4.61 Within the case studies this issue was mentioned by almost all those who took part in the interviews and focus groups across all areas. While some respondents and interviews noted concern and confusion about differentiating between various 'groups' of non UK residents, such as the right to housing, benefits and homeless provision between asylum seekers, refugees and people from outwith the European Union, the single most common group where there appeared to be confusion was in relation to A8 nationals.
'We went on training and it's a bit clearer now - we now know what the difference is between Asylum Seekers, refugees and A8 nationals - but it doesn't make it any easier when working out if people have rights to housing or benefits - I think the SE needs to give clear guidance on this.' ( LA)
4.62 One of the main areas of confusion is whether A8 nationals have entitlement to public assistance as many landlords have concerns about their ability to meet rental costs, should they find themselves out of work. The main areas of concern reported were:
- The requirement to ask for income details as the legislation and guidance clearly states that income should not be considered when assessing housing need
'We know that in terms of the legislation we should not be taking income into account but we need to assess if people from Poland and other eastern European countries can pay the rent - there's no point in giving then a house if we then need to evict them a few months later for arrears.' ( RSL) - The rights of workers to Housing Benefit - this was linked to being unemployed, those not registered under the Workers Registration Scheme or who have been working for less than a year (this was linked to reports that many workers report having complied with the rules on working and registering in the UK, only to find employers have not registered them, hence they have no entitlement to public assistance).
'It's really difficult, one family had all the paperwork to show they had been working and had a right to benefits, but their employer hadn't done what was required and they were told that they couldn't get help with their rent - as it was we really weren't sure what to do.' ( RSL)
- Where the family composition or circumstances of A8 households changes - again linked to benefit entitlement and the ability to pay rent.
'We had one family where both the husband and wife were working and there were no problems with their rent payment; however, the lady found out she was pregnant and her husband's wages alone couldn't cover the rent - we have no idea if she is entitled to child benefit or if they might get help with their rent.' ( LA)
- Rights to homelessness provision, including the right to a homeless assessment and access to temporary and permanent accommodation.

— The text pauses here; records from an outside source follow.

Calculated properties

Formula	Symmetry	Case	Theory	Result
ordered RuGe0.75Si0.25	R3	+2% biaxial strain parallel to (11-20), zero out-of-plane strain	PBE	mean NN distance 2.462 Å; shortest Ge–neighbor distance in the first coordination shell 2.466 Å; longest Ge–neighbour distance in the first coordination sphere 3.098 Å
CuCo5S8	F-43m	+1% biaxial strain in the (111) plane, other dimensions held	PBEsol	mean NN distance 2.183 Å; shortest Cu–neighbor distance in the first coordination shell 2.216 Å; longest Cu–neighbour distance in the first coordination sphere 2.218 Å
VCr2N3	R32	in the VW2N3 lattice	PBE	mean NN distance 2.149 Å; mean distance d_avg of the 6 nearest atoms from the Cr site 2.159 Å
CoPt2NiSi4	Pm	+2.25% shear strain between [001] and [010]	PBEsol	mean NN distance 2.304 Å; shortest Pt–neighbor distance in the first coordination shell 2.367 Å; longest Pt–neighbour distance in the first coordination sphere 2.838 Å
Pb3Ge5	Pm	in the Sn3Ge5 lattice	r²SCAN	mean NN distance 2.703 Å; mean distance d_avg of the 4 nearest atoms from the Pb site 2.938 Å
ZnTe	F-43m	+1.5% biaxial strain in the (001) plane, other dimensions held	PBE	mean NN distance 2.704 Å; shortest Te–neighbor distance in the first coordination shell 2.704 Å; longest Te–neighbour distance in the first coordination sphere 2.704 Å
TiVSnS6	-	nanosheet, both in-plane lattice constants changed by -1%	PBEsol	mean NN distance 2.379 Å; thickness between the outermost atoms 2.976 Å; shortest Ti–neighbor distance in the first coordination shell 2.388 Å; longest Ti–neighbour distance in the first coordination sphere 2.425 Å
Hf4AlN3	P63/mmc	+1.5% biaxial strain in the (0001) plane, other dimensions held	PBE	mean NN distance 2.355 Å; shortest Al–neighbor distance in the first coordination shell 2.978 Å; longest Al–neighbour distance in the first coordination sphere 3.244 Å
Mo2PtAg	Pmm2	-3.6% strain along [010], no Poisson relaxation	LDA	mean NN distance 2.648 Å; shortest Ag–neighbor distance in the first coordination shell 2.659 Å; longest Ag–neighbour distance in the first coordination sphere 2.825 Å
ordered GaSb0.75As0.25	P-43m	+2% strain along [001], no Poisson relaxation	PBEsol	mean NN distance 2.577 Å; shortest Sb–neighbor distance in the first coordination shell 2.649 Å; longest Sb–neighbour distance in the first coordination sphere 2.651 Å
Ru2RhPt	P3m1	-3.6% uniaxial strain along [1-100], other dimensions held	PBEsol	mean NN distance 2.602 Å; shortest Ru–neighbor distance in the first coordination shell 2.569 Å; longest Ru–neighbour distance in the first coordination sphere 2.722 Å
Ba2LaCu3O7	Pmmm	+3% biaxial strain parallel to (001), zero out-of-plane strain	PBE	mean NN distance 2.177 Å; shortest Cu–neighbor distance in the first coordination shell 1.875 Å; longest Cu–neighbour distance in the first coordination sphere 2.235 Å
Ti2AgCu3Al2	Pm	-4.5% biaxial strain parallel to (010), zero out-of-plane strain	PBE	mean NN distance 2.472 Å; shortest Cu–neighbor distance in the first coordination shell 2.377 Å; longest Cu–neighbour distance in the first coordination sphere 2.938 Å
GeY2S4	I-4m2	in the GeSb2S4 lattice	PBEsol	mean NN distance 2.673 Å; mean distance d_avg of the 6 nearest atoms from the Y site 2.695 Å
Ga5AlP3Sb3	R3	in the Ga5AlAs3Sb3 lattice	PBEsol	mean NN distance 2.482 Å; mean distance d_avg of the 4 nearest atoms from the P site 2.482 Å
LaInV2O8	I-4m2	on the lattice of LaYV2O8	PBEsol	mean NN distance 1.828 Å; mean distance d_avg of the 8 nearest atoms from the In site 2.379 Å
wurtzite AlAs	P6_3mc	+3.6% biaxial strain parallel to (10-10), zero out-of-plane strain	PBEsol	mean NN distance 2.496 Å; shortest Al–neighbor distance in the first coordination shell 2.496 Å; longest Al–neighbour distance in the first coordination sphere 2.544 Å
SnZnSSe	-	sheet	LDA	mean NN distance 2.375 Å; thickness between the outermost atoms 2.600 Å; lattice constant a 3.883 Å; length of lattice vector b 4.496 Å; mean distance d_avg of the 3 nearest atoms from the Zn site 2.290 Å
MnNiP2S6	-	nanosheet, uniaxially strained by -1% along a shortest lattice vector	PBE	mean NN distance 2.141 Å; thickness between the outermost atoms 3.183 Å; shortest Mn–neighbor distance in the first coordination shell 2.580 Å; longest Mn–neighbour distance in the first coordination sphere 2.595 Å; in-plane transverse strain 0.292 %
ordered Zn0.75Cd0.25Br2	-	nanosheet, in the Zn3CoBr8 lattice	r²SCAN	mean NN distance 2.631 Å; thickness between the outermost atoms 3.078 Å; mean distance d_avg of the 6 nearest atoms from the Cd site 2.733 Å
ordered Ga0.5In0.5N	P4/mmm	in the ScInN2 lattice	PBEsol	mean NN distance 2.277 Å; mean distance d_avg of the 6 nearest atoms from the Ga site 2.286 Å
HfZrVSe6	-	sheet, +0.5% biaxial strain in its plane	PBEsol	mean NN distance 2.675 Å; thickness between the outermost atoms 10.69 Å; shortest Se–neighbor distance in the first coordination shell 2.578 Å; longest Se–neighbour distance in the first coordination sphere 2.970 Å
MnFeCoPd	Amm2	+3% biaxial strain parallel to (001), zero out-of-plane strain	PBE	mean NN distance 2.559 Å; shortest Mn–neighbor distance in the first coordination shell 2.581 Å; longest Mn–neighbour distance in the first coordination sphere 3.238 Å
TiBiFe2O6	R3	-3% biaxial strain parallel to (11-20), zero out-of-plane strain	PBEsol	mean NN distance 1.959 Å; shortest Ti–neighbor distance in the first coordination shell 1.919 Å; longest Ti–neighbour distance in the first coordination sphere 2.027 Å
wurtzite InN	P6_3mc	+3% biaxial strain parallel to (0001), zero out-of-plane strain	PBEsol	mean NN distance 2.194 Å; shortest In–neighbor distance in the first coordination shell 2.194 Å; longest In–neighbour distance in the first coordination sphere 2.200 Å
GeSSe	P3m1	in the SnSSe lattice	PBE+D3(BJ)	mean NN distance 2.569 Å; mean distance d_avg of the 6 nearest atoms from the Ge site 2.580 Å
YScGaN3	I4mm	on the lattice of YScAlN3	PBEsol	mean NN distance 2.112 Å; mean distance d_avg of the 6 nearest atoms from the Ga site 2.260 Å
SnPtSe4	-	nanosheet, both in-plane lattice constants changed by -1.5%	PBE	mean NN distance 2.560 Å; thickness between the outermost atoms 3.068 Å; shortest Se–neighbor distance in the first coordination shell 2.530 Å; longest Se–neighbour distance in the first coordination sphere 2.718 Å
NaSrTa2O6	Cmmm	+2% biaxial strain in the (001) plane, other dimensions held	LDA	mean NN distance 2.147 Å; shortest O–neighbor distance in the first coordination shell 1.993 Å; longest O–neighbour distance in the first coordination sphere 2.005 Å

'We are giving people a homeless assessment but are not sure if we should be or not - I'm aware that other Councils only offer advice on other tenures, like private rented.' ( LA)
'We (homeless staff) have been told that people from eastern Europe have no entitlement to homeless provision, especially if they have a house or family in their own country - one woman who had 2 kids recently came in and we had to turn her away - I felt really bad as she had nowhere to go but there was nothing we could do.' ( LA)
4.63 Almost all landlords, particularly local authorities, reported an increase in the number of non UK residents over the past few years (with the exception of RSLs in very rural areas or those which have very specialist provision) and all felt that guidance in this area should be a priority, especially given the problems and concerns many reported in determining the relative priority for other groups and individuals on their waiting lists.